Continue to Site

Eng-Tips is the largest engineering community on the Internet

Intelligent Work Forums for Engineering Professionals

  • Congratulations KootK on being selected by the Eng-Tips community for having the most helpful posts in the forums last week. Way to Go!

AISC 15th Spec - F7.3 (WLB for Box Beams) Doesn't make sense 2

Status
Not open for further replies.

b-clark

Structural
Jul 10, 2018
5
We design a lot of box beams where I work, so we use F7 a lot. In the AISC 15th, they added a brand new section for slender webs that wasn't there before.

It's broken down into two sub-sections:
(1) Compression flange yielding
(2) Compression flange local buckling

I'm not seeing how either of those failure modes are relevant to web local buckling, nor the equations that are given in this section. Has anyone else looked over this new section? See below.

Screenshot_2021-09-28_140521_p8gvoy.png
 
Replies continue below

Recommended for you

I don't have a reference in front of me but I think some slender webs aren't enough to brace the compression flange from buckling, meaning the flange buckles into the softened area next to the compression flange.
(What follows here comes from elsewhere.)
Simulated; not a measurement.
{"formula": "Cs2CeHgCl6", "space_group": "Pmmn", "property": "relaxed structure and formation energy", "method": {"name": "r²SCAN+rVV10", "program": "dft", "known_error": "On compounds with a large volume per atom in our tests, it missed measured formation enthalpies by 0.06 eV per atom and volumes by 1.7% on average. Its competing phases and elements may have used any of our builds. Put on one zero, their energies agreed within 0.13 meV per atom in nine of ten, but about one magnetic run in fifty ended in another state."}, "notes": ["A learned potential took the relaxation's first steps, and DFT finished it. No distortion of lower symmetry was looked for, except any that an order of spins or orbitals brings, so the crystal may be unstable against one.", "The values with spin–orbit coupling rest on a further run, with no atom moved. All the others leave it out.", "The hull is built from a list of measured and predicted phases of these elements, in the same method. Most of those were relaxed by a learned potential and then loosely by DFT, which in a few left the potential's cell as it was.", "A label such as Cl1 counts that element's sites, in the structure's order.", "The formation energy is relative to bcc Cs, fcc Ce, solid Hg and Cl₂ molecules.", "Our list of phases has no other structure of this formula, so none was compared."], "caution": "Some of these results are doubtful; see the notes after them.", "values": {"formation_energy_eV_per_atom": -2.076, "energy_above_hull_meV_per_atom": 148, "cohesive_energy_eV_per_atom": 3.53, "band_gap_eV": 0.56, "gap_is_direct": true, "least_direct_gap_eV": 0.56, "density_g_per_cm3": 3.53, "volume_Å3_per_atom": 38.54, "magnetic_order": "none", "formation_energy_with_spin_orbit_eV_per_atom": -2.069, "band_gap_with_spin_orbit_eV": 0.5, "least_direct_gap_with_spin_orbit_eV": 0.5, "dimensions_of_bonding": 3, "is_polar": false, "nearest_neighbours_Å": {"Ce–Cl": 2.61, "Hg–Cl": 3.26, "Cs–Cl": 3.5}, "neighbours": {"Cs": "9 Cl at 3.50 to 3.85 Å", "Ce": "6 Cl (2 at 2.61, 2 at 2.63 and 2 at 2.64 Å) [CeCl₆ octahedron]", "Hg": "6 Cl (2 at 3.26, 2 at 3.31 and 2 at 3.44 Å)", "Cl1": "1 Ce at 2.63 Å, 1 Hg at 3.26 Å and 3 Cs (1 at 3.50 and 2 at 3.71 Å)", "Cl2": "1 Ce at 2.64 Å, 1 Hg at 3.44 Å and 4 Cs (2 at 3.81 and 2 at 3.85 Å)", "Cl3": "1 Ce at 2.61 Å, 1 Hg at 3.31 Å and 2 Cs at 3.63 Å"}, "lowest_mixture_of_other_formulas": [{"formula": "Cs2CeCl5", "space_group": "Pnma", "share_of_atoms": 0.8, "formation_energy_eV_per_atom": -2.596, "structure_is_by_analogy": true}, {"formula": "HgCl", "space_group": "I4/mmm", "share_of_atoms": 0.2, "formation_energy_eV_per_atom": -0.738, "structure_is_from": "the Materials Project"}], "energy_above_that_mixture_meV_per_atom": 148}, "structure": {"origin_choice": 2, "cell": {"a": 7.397, "b": 11.126, "c": 9.367}, "sites": [["Cs", "4e", 0.25, 0.5092, 0.1985], ["Ce", "2a", 0.25, 0.25, 0.8157], ["Hg", "2b", 0.25, 0.75, 0.6733], ["Cl", "4e", 0.25, 0.0136, 0.8255], ["Cl", "4f", 0.0025, 0.25, 0.0184], ["Cl", "4f", 0.5068, 0.25, 0.6239]], "relaxed_in": "r²SCAN+rVV10", "before_relaxation": {"source": "a calculated one from the Alexandria database", "space_group": "Pmmn", "origin_choice": 2, "cell": {"a": 7.678, "b": 11.569, "c": 10.19}, "sites": [["Cs", "4e", 0.25, 0.5225, 0.1762], ["Ce", "2a", 0.25, 0.25, 0.8247], ["Hg", "2b", 0.25, 0.75, 0.657], ["Cl", "4e", 0.25, 0.0214, 0.8312], ["Cl", "4f", 0.0125, 0.25, 0.0136], ["Cl", "4f", 0.5034, 0.25, 0.6522]]}}, "notes_on_the_results": {"notes": ["With a gap as narrow as this crystal's, r²SCAN+rVV10 can put the wrong valley lowest, as it does in Ge.", "Through its 6 Cl, Ce shares corners with 6 Hg. Through its 6 Cl, Hg shares corners with 6 Ce. That count leaves out Cs.", "The crystal's strongest bonds, judged by their lengths, formed layers before its relaxation, and now form a three-dimensional network. A bond that joins them, Hg–Cl, has shortened from 3.68 to 3.31 Å.", "No moments survive from a start with parallel spins.", "The band gap is direct, at the zone-boundary point k = (0.5, 0.5, 0). The conduction bands are as low at the zone-boundary point k = (0, 0, 0.5), to within 0.01 eV. Here k is in the reciprocal axes of the conventional cell.", "At its size, the gap in r²SCAN+rVV10 is typically 20 to 40% too narrow, by our tests, and can be under half the real one."]}, "run_times": {"relaxation_and_ground_state": ["The learned potential PET-MAD, first guess at the structure, which DFT may not use (20 atoms): 21 s on 4 vCPUs (Intel Xeon).", "r²SCAN+rVV10 single point, 2 runs (20 atoms): 29 s (24 k-points) and 43 s (12 k-points, spin-polarised) on 4 vCPUs (Intel Xeon).", "r²SCAN+rVV10 single point (20 atoms, 64 k-points): 17 s on 16 vCPUs (Intel Xeon).", "r²SCAN+rVV10 relaxation, 3 runs (20 atoms): from 13 s (24 k-points, 2 steps) to 47 s (24 k-points, 9 steps) on 16 vCPUs (Intel Xeon), summing to 76 s.", "r²SCAN+rVV10 single point with band energies, 2 runs (20 atoms, 36 k-points): 20 s (bands at 18 k-points) and 42 s (bands at 53 k-points) on 16 vCPUs (Intel Xeon).", "r²SCAN+rVV10+SOC single point with band energies (20 atoms, 24 k-points, bands at 12 k-points): 27 s on 16 vCPUs (Intel Xeon).", "Together these used 55 vCPU-minutes."]}}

It looks different than regular web buckling.

 
It's taken me a little while to understand it. But, reading through the commentary, I gathered that this section was based on section F5 (I shaped members with slender webs), but with a doubling of the aw value to account for their being two webs. ​

F7.3c) Applies to sections with slender webs.
Subsection (1) is correctly related to compression flange yielding. Just it applies an Rpg (a bending reduction factor related to plate girder that really only comes up when we've got a slender web. Right?

Subsection (2) then covers the other scenario where you have BOTH a slender web and a slender flange.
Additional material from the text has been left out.